To facilitate scholars with their audio transcriptions, CLARIN ERIC supported an initiative to build a TranscriptionPortal where scholars can upload audio files, select the spoken language and eventually a Language Model, and proces the files. Once the processing is done, the results can be downloaded. Click on the image or button below to go to the TranscriptionPortal. Do note that an academic login is required for use of this tool.
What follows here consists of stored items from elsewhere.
tetragonal SrO$_2$ (space group I4/mmm, tetragonal); r2SCAN0; calculated energy gap: 5.63 eV
monoclinic LiAgGa$_2$O$_4$ (space group Pc, monoclinic); DFT-HSE06; calculated energy gap: 2.60 eV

Calculated properties

## CsTaB$_2$O$_6$ [Cm]
r²SCAN results
max. k_t²: 41.5 %
maximum longitudinal piezoelectric stress coefficient: 5.57 C/m²
max. clamped-film piezoelectric constant e31,f: 4.81 C/m²
highest longitudinal piezoelectric g constant: 197.0 mV m/N
hydrostatic piezoelectric charge coefficient: 32.8 pC/N
largest squared coupling factor of the thickness-shear mode: 41.7 %

## YCu [Cmcm]
r²SCAN results
formation energy per atom: -0.23 eV/atom
experiment: YCu (Pm-3m): formation enthalpy -39 kJ/mol

## B$_4$N$_4$Te$_3$ [P2]
r²SCAN results
density ρ: 3.89 g/cm^3
energy relative to the most stable decomposition products: 32 meV per atom
cohesive energy per atom: 5.58 eV/atom

## BaMn2As2 [I4/mmm]
r²SCAN results
volume: 23.4 Å³/atom

## Li$_2$Mg$_2$HgCd$_5$ [P2$_1$/m]
r2SCAN, for the best-conducting or the mean polarisation results
lowest plasmon energy ħω_p (highest-conductivity or averaged polarization): 8.66 eV

## CaMgPd$_2$ [Fm$\bar{3}$m]
r²SCAN results
volume-normalized absorption cross-section of a small spherical particle in water, averaged over λ = 700–1350 nm: 3.7 μm² per μm³
volume-normalized absorption cross-section of a small spherical particle in water, averaged over λ = 400–700 nm: 38.6 μm² per μm³

## CaNbO2N [Cc]
the Bethe-Salpeter equation (on r2SCAN's bands) results
BSE binding energy of the lowest singlet exciton: 0.366 eV
first bright exciton energy above S$_1$: 0.000 meV
total oscillator strength of the lowest bright exciton: 0.55 per nm³
singlet–triplet energy gap ΔE$_{ST}$: 130.7 meV

## Ti$_2$InH$_2$ [I4/mmm]
phonons alone in r2SCAN, at 300 K results
mean free path of conduction electrons at room temperature with the r2SCAN meta-GGA: 4.9 nm

## perovskite CaPdH$_3$
r²SCAN results
density ρ: 4.91 g/cm^3
energy relative to the most stable decomposition products: -43 meV per atom
DOS at the Fermi level: 0.12 per eV per atom

## IrGeP [P213]
r²SCAN results
density ρ: 9.76 g/cm^3
cohesive energy per atom: 5.06 eV/atom
DOS at the Fermi level: 0.462 per eV per atom

## MoAsTe [R-3m]
r2SCAN+D4 results
formation energy per atom: -0.27 eV/atom

## In$_2$Se$_2$S [R3m]
optB86b-vdW results
magnetic moment per atom: 0.00 μB per atom

## Cu$_3$Sn$_4$Se$_2$I$_7$ [P3m1]
HSE06+D3 results
calculated E$_g$: 0.74 eV

## NaLi2PH2 [Pmc21]
G0W0 with spin-orbit coupling results
calculated E$_g$: 3.69 eV

## Sc$_3$I$_5$Br [P3m1]
r2SCAN+rVV10 results
volume: 32.2 Å³/atom

## Al$_2$WO$_6$ [P$\bar{3}$1m]
r²SCAN results
calculated direct band gap: 3.26 eV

First-principles data

compound	symmetry	system	method	remark	result
tetragonal URh2Ge2 (100)	P4/nmm	8.3 Å thick film	PBEsol	not the ground state	density of states within about 0.2 eV of the Fermi energy 1.583 states/eV per atom; spin polarization P close to the Fermi level 66.73 %; largest local spin magnetic moment μ_spin 1.742 μB
tetragonal NbMo8 (110)	I4/mmm	13.3 Å thick film	LDA	-	density of states within about 0.2 eV of the Fermi energy 0.755 states/eV per atom
tetragonal Au2GaSb	I-42d	-	HISS	-	density of states within about 0.2 eV of the Fermi energy 0.336 states/eV per atom
tetragonal SrAuZn3 (100)	I4mm	6.4 Å thick film	vdW-DF3-opt1	doubtful	density of states within about 0.2 eV of the Fermi energy 0.549 states/eV per atom
tetragonal YNi2Al2 (100)	I4/mmm	6.0 Å thick film	PBEsol	doubtful	density of states within about 0.2 eV of the Fermi energy 0.787 states/eV per atom
tetragonal MgTiIrPt (100)	I-4m2	8.3 Å thick film	HSE06	-	density of states within about 0.2 eV of the Fermi energy 0.573 states/eV per atom
cubic Pd4Al (001)	P2_13	9.9 Å thick film	HSE06	-	density of states within about 0.2 eV of the Fermi energy 0.268 states/eV per atom
tetragonal Y5RhPd4 (110)	P4/mmm	4.9 Å thick film	PBEsol	doubtful	density of states within about 0.2 eV of the Fermi energy 0.704 states/eV per atom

| compound | symmetry | functional | formation energy [eV atom⁻¹] |
|---|---|---|---|
| RhAgP2Se6 | P2/c, No. 13 | r2SCAN+rVV10 | -0.29 |
| Sr4ZrRu3O12 | P21/c | DFT-r2SCAN | -2.43 |
| CsNiMnF6 | Imma | r2SCAN+U | -2.75 |
| SrPtAl3 | I4mm | r2SCAN+rVV10 | -0.71 |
Formula  Symmetry  System  Functional  Result
ordered In$_{0.375}$Ga$_{0.625}$Se$_{0.625}$S$_{0.375}$  P3m1, #156  under 4 GPa pressure  r2SCAN+D3(BJ)  volume 22.9 Å³ per atom
La3SeS2  P-3m1  -  HSE06  energy of formation -2.31 eV per atom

crystal; space group; theory; result
Ni1 Pd5; C2/m; PET-OMat-S (machine-learned potential); bulk modulus 160 GPa
Co1 Mo1 Ta1 Ti1; F-43m; EAM (force field); "shear modulus (Hill average) 49.48 GPa; Young's modulus (Hill average) 134.7 GPa; elastic constant C11 190.6 GPa; elastic constant C12 147.2 GPa; elastic constant C44 85.03 GPa; Poisson's ratio (Hill average) 0.361"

Screenshot of the TranscriptionPortal as realised for the 2018 workshop in München

Go to the Transcription-Portal

Dataflow

In september 2018 the first version of the CLARIN TranscripionPortal was realised. The portal, currently located at the LMU in München, collects the audio files and sent them to the ASR-engines in the different counties. So, a Dutch audio file from a scholar in Stockholm, is send to München and from there, once Dutch is chosen as the language, sent to Nijmegen in the Netjherlands where the audio is recognised. The results are resend to München and from there back to Stockholm.
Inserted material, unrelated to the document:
[r2SCAN+U] Fe1 La2 O7 Sb1 [Imma], evaluated at temperature T = 600 K: median mean free path Λ of thermal energy carriers = 7.4 nm, median group speed of heat-conducting phonon modes = 3.0 km/s, median relaxation time τ of the heat carriers = 2.1 ps
[HSE06 hybrid DFT] Fe1 O8 P2 Ti1 [P2_1/m]: electronic dielectric constant = 3.39, index of refraction = 1.84, birefringence = 0.012, reflectance in the transparent region below the gap = 0.088, clamped-ion polarisability = 15.1 Å³ per formula unit
[r2SCAN+rVV10] Bi1 Sb3 Se6 [P2_1/m]: high-frequency edge of the phonon DOS = 218 cm⁻¹, zone-center wavenumber νLO of the highest longitudinal mode = 215 cm⁻¹, average phonon frequency ⟨ω⟩ = 110 cm⁻¹, ΘD from the first moment of the phonon DOS = 210 K, width of the widest forbidden frequency range between phonon bands = 0 cm⁻¹, E_ZPE = 20.4 meV/atom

The assumption is that for all European languages there should be a speech recognizer available somewhere in Europe. Yet, this is not the case, so an attempt is being made to use available commercial recognisers for the missing languages. However, it cannot be guaranteed that they treat the data according to the GDPR. So, in the CLARIN context, an attempt is being made to make a good recognizer available for as many languages as possible in the long term.

Workflow

Go to the TranscriptionPortal website, select one or more sound files, upload them, select the language and eventually a Language Model, start the recognition and once ready, download the automatically generated transcription(s).
Currently, the audio-files must be formatted as mono or stereo wav-files, but in the near future the portal itself will transform a range of audio-file formats into the required (wav-) format.

In case of stereo, the portal asks the users whether they want to process both audio-channels separately or together (i.e. recoded to one mono signal).

If choosen for "separately", both channels are done one after the other so that when you have recorded the interview with 2 speakers each on a single channel, it is easier to separate the different speakers, determine turn-takings, and (sometimes) get a better recognition result.

Once ready, the results can be downloaded and processed according the whishes of the scholars.